> [WHAT IS REQUIRED] Search the data for the word "positive" and copy each line that has it.

──────── INPUT RECORDS

Formula; Space group; System; Functional; Remark; Result; lab value
SiGe3N4; Pm; -; AFQMC; -; cohesive energy 4.794 eV/atom; -
Sc2MnAgC; P4/mmm; +1% uniaxial strain along [001]; hybrid DFT (HSE06); -; calculated band gap 0.00 eV; -
Al3Sr2; Fdd2; -; hybrid DFT (HSE06); -; formation energy -0.21 eV/atom; -
MoW2Zr2Ta; Amm2; -; hybrid DFT (HSE06); -; formation energy 0.14 eV/atom; -
InAu2Y2; Cmmm; -; hybrid DFT (HSE06); -; bulk modulus 75 GPa; -
ZnHfO3; R-3; -; DFT (r2SCAN); doubtful: two programs disagree under PBEsol; lattice constant c 14.04 Å; -
SrInS2Cl; C2/m; -; DFT (PBEsol); -; calculated smallest direct gap 1.822 eV; -
In2CCl2; P-3m1; -; DFT (r2SCAN); -; "density 5.122 g/cm³; mean distance to the nearest neighbour 2.507 Å; lattice constant a 3.553 Å; lattice constant c 9.269 Å; mean distance from the Cl site to its 7 nearest neighbours 3.188 Å"; -
SnPdNi2; Cmcm; -; MACE-MPA-0 (machine-learned potential); -; volume 14.1 Å³/atom; -
MgYSn2; I4/mmm; -; DFT (PBEsol); -; "density of states within about 0.2 eV of the Fermi level 0.420 states/eV per atom; mean Fermi velocity 6.383 10⁵ m/s; shear modulus (Hill average) 34.73 GPa; Young's modulus (Hill average) 87.54 GPa; elastic constant C11 87.66 GPa; elastic constant C12 45.08 GPa"; -
Sn2Si3C4Ge; R3m; at p = 6 GPa; DFT (LDA); -; density of states within about 0.2 eV of the Fermi level 0.119 states/eV per atom; -
ZrSc2Se4; Cmmm; -; MS1; -; volume 22.9 Å³/atom; -
Hf2SiO; P63/mmc; -; PET-OMat-S (machine-learned potential); -; lowest optical phonon at the zone centre (negative if imaginary) 58.02 cm⁻¹; -
W2MoZr3Si3; Amm2; -; DFT (PBEsol); doubtful; resistivity at 300 K 124.7 μΩ cm; -
Tl2HSCl; P4mm; -; r2SCAN+SOC; -; formation energy -0.56 eV/atom; -
LaSi2NbO8; I-4; -; DFT (PBEsol); -; volume 10.6 Å³/atom; -
NbInSn; Cmcm; -; DFT (r2SCAN); -; volume 20.8 Å³/atom; -
MoTiRu2Si4; Pm; -; hybrid DFT (HSE06); -; density of states within about 0.2 eV of the Fermi level 0.206 states/eV per atom; -
Mo4TiNb; P3m1; -; DFT (PBEsol); doubtful: the average over energy may be far from the value at the Fermi level itself, and can even change the other way; density of states within about 0.2 eV of the Fermi level 0.701 states/eV per atom; -
InBNP; P3m1; -; hybrid DFT (HSE06); -; "lattice constant a 3.348 Å; lattice constant c 5.664 Å; density 5.151 g/cm³; mean distance to the nearest neighbour 1.816 Å; shortest distance from B to its first shell of neighbours 1.534 Å; longest distance from B to its first shell of neighbours 1.534 Å"; -
MoTiSi2C4; P3m1; at p = 4 GPa; DFT (r2SCAN); -; "lattice constant a 3.144 Å; lattice constant c 10.72 Å; density 4.488 g/cm³; mean distance to the nearest neighbour 1.915 Å; shortest distance from Ti to its first shell of neighbours 1.958 Å; longest distance from Ti to its first shell of neighbours 2.117 Å"; -
Cs4Br2IClF4; Amm2; -; hybrid DFT (HSE06); -; volume 32.8 Å³/atom; -
MoTa2N3; R32; +2% [0001] uniaxial strain; r2SCAN+SOC; -; "density of states within about 0.2 eV of the Fermi level 0.378 states/eV per atom; energy relative to the unstrained cell 8.924 meV/atom; uniaxial stress, positive in tension 13.62 GPa"; -
CuNi; Pmmn; -; AM05; -; calculated band gap 0.00 eV; -
ordered HgSe0.8Te0.2; R3m; +2.4% [0001] uniaxial strain; DFT (PBEsol); -; calculated band gap 0.00 eV; -
Rb2MoCl4Br2; I4/mmm; -; DFT (PBEsol); -; formation energy -1.41 eV/atom; -
AgK4RbO2Te; P4/mmm; -; DFT (PBEsol); -; calculated band gap 1.58 eV; -
RuWVTa; P4mm; -3% [110] uniaxial strain; PET-MAD-S 1.6 (machine-learned potential); -; "energy relative to the unstrained cell 10.75 meV/atom; uniaxial stress, positive in tension -7.535 GPa"; -
B1 aluminum nitride; -; +3.6% shear deformation between [110] and [001]; DFT (r2SCAN); -; "mean distance to the nearest neighbour 2.017 Å; shortest distance from N to its first shell of neighbours 2.017 Å; longest distance from N to its first shell of neighbours 2.017 Å"; -
Cu4NiIr; P4/mmm; -; SevenNet-l3i5 (machine-learned potential); -; lowest optical phonon at the zone centre (negative if imaginary) 62.62 cm⁻¹; -
pyrite-type lead dioxide; Pa-3; -; HISS+SOC; -; volume 12.2 Å³/atom; PbO2 (P42/mnm): volume 13.87 Å³/atom (diffraction)
GaAlNa2Se4; I-42m; -; DFT (r2SCAN); -; static dielectric constant 13.1; -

────────────────

> [FINISHED EXERCISE]
MoTa2N3; R32; +2% [0001] uniaxial strain; r2SCAN+SOC; -; "density of states within about 0.2 eV of the Fermi level 0.378 states/eV per atom; energy relative to the unstrained cell 8.924 meV/atom; uniaxial stress, positive in tension 13.62 GPa"; -
RuWVTa; P4mm; -3% [110] uniaxial strain; PET-MAD-S 1.6 (machine-learned potential); -; "energy relative to the unstrained cell 10.75 meV/atom; uniaxial stress, positive in tension -7.535 GPa"; -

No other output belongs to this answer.